A semi-discrete Active Flux method for the Euler equations on Cartesian grids

TL;DR

This paper introduces a semi-discrete Active Flux method for solving the Euler equations on Cartesian grids, achieving high-order accuracy without the need for complex evolution operators, and demonstrates its effectiveness on various fluid dynamics problems.

Contribution

It presents a novel semi-discrete Active Flux method for multi-dimensional nonlinear hyperbolic systems that avoids the use of evolution operators, enhancing computational efficiency and applicability.

Findings

Successfully applied to Riemann problems and subsonic flows.

Achieves third-order accuracy in multiple dimensions.

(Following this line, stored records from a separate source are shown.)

Compound; Symmetry; Functional; Result
Li7TcO6; R3, No. 146; r²SCAN; "nearest-neighbour bond length d(Li–O) 1.86 angstrom; nearest-neighbour bond length d(Tc–O) 1.96 angstrom"
PtCu4Ga; P-3m1, No. 164; r²SCAN; "Cu–Cu nearest-neighbor distance 2.46 angstrom; nearest-neighbour bond length d(Pt–Ga) 2.53 angstrom"
Rh5PtIn6; Cmmm; r²SCAN; "nearest-neighbour bond length d(Rh–In) 2.76 angstrom; nearest-neighbour bond length d(Pt–In) 2.82 angstrom"
Li3MnO4; Pmn21, No. 31; r2SCAN+U; "nearest-neighbour bond length d(Mn–O) 1.69 angstrom; nearest-neighbour bond length d(Li–O) 1.92 angstrom"
WCo8; I4/mmm, No. 139; r²SCAN; "Co–Co nearest-neighbor distance 2.44 angstrom; nearest-neighbour bond length d(W–Co) 2.55 angstrom"
V3Mn4Ge; Pmmm; r²SCAN; "nearest-neighbour bond length d(V–Mn) 2.57 angstrom; nearest-neighbour bond length d(Mn–Ge) 2.61 angstrom"
Y6PdAg5; Cmmm; r²SCAN; "nearest-neighbour bond length d(Y–Pd) 3.06 angstrom; nearest-neighbour bond length d(Y–Ag) 3.09 angstrom"
Ce5Cm3N8; R-3m, No. 166; r²SCAN; "nearest-neighbour bond length d(Ce–N) 2.52 angstrom; dNN(Cm–N) 2.54 angstrom"
LiTaCoGa; F-43m, No. 216; r²SCAN; "nearest-neighbour bond length d(Li–Ga) 2.54 angstrom; nearest-neighbour bond length d(Li–Ta) 2.54 angstrom; nearest-neighbour bond length d(Ta–Co) 2.54 angstrom"
SrYbI2F2; P4mm; r2SCAN+rVV10; "nearest-neighbour bond length d(Yb–F) 2.41 angstrom; nearest-neighbour bond length d(Sr–F) 2.47 angstrom; nearest-neighbour bond length d(Yb–I) 3.29 angstrom; nearest-neighbour bond length d(Sr–I) 3.35 angstrom"
Ca2BiInO6; R-3, No. 148; r²SCAN; "nearest-neighbour bond length d(Bi–O) 2.10 angstrom; nearest-neighbour bond length d(In–O) 2.16 angstrom; nearest-neighbour bond length d(Ca–O) 2.30 angstrom"
C6H5F3N2OS; Pnma, No. 62; r2SCAN+rVV10; nearest-neighbour bond length d(C–S) 1.67 angstrom
Na3Ga3Te2O12 garnet; -; r²SCAN; "nearest-neighbour bond length d(Ga–O) 1.84 angstrom; nearest-neighbour bond length d(Te–O) 1.92 angstrom; nearest-neighbour bond length d(Na–O) 2.39 angstrom"
BiTiS3; Pnma, No. 62; r2SCAN+rVV10; "nearest-neighbour bond length d(Ti–S) 2.38 angstrom; nearest-neighbour bond length d(Bi–S) 2.62 angstrom"
CuPd2Te2; Ibam, No. 72; r²SCAN; "nearest-neighbour bond length d(Cu–Te) 2.67 angstrom; nearest-neighbour bond length d(Pd–Te) 2.70 angstrom"
Y3NiRh2; P4/mmm, No. 123; r²SCAN; "nearest-neighbour bond length d(Y–Ni) 2.93 angstrom; nearest-neighbour bond length d(Y–Rh) 2.95 angstrom"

Demonstrates improved performance over fully discrete methods.

Abstract

Active Flux is an extension of the Finite Volume method and additionally incorporates point values located at cell boundaries. This gives rise to a globally continuous approximation of the solution. Originally, the Active Flux method emerged as a fully discrete method, and required an exact or approximate evolution operator for the point value update. For nonlinear problems such an operator is often difficult to obtain, in particular for multiple spatial dimensions. We demonstrate that a new semi-discrete Active Flux method (first described in Abgrall&Barsukow, 2023 for one space dimension) can be used to solve nonlinear hyperbolic systems in multiple dimensions without requiring evolution operators. We focus here on the compressible Euler equations of inviscid hydrodynamics and third-order accuracy. We introduce a multi-dimensional limiting strategy and demonstrate the performance of the new method on both Riemann problems and subsonic flows.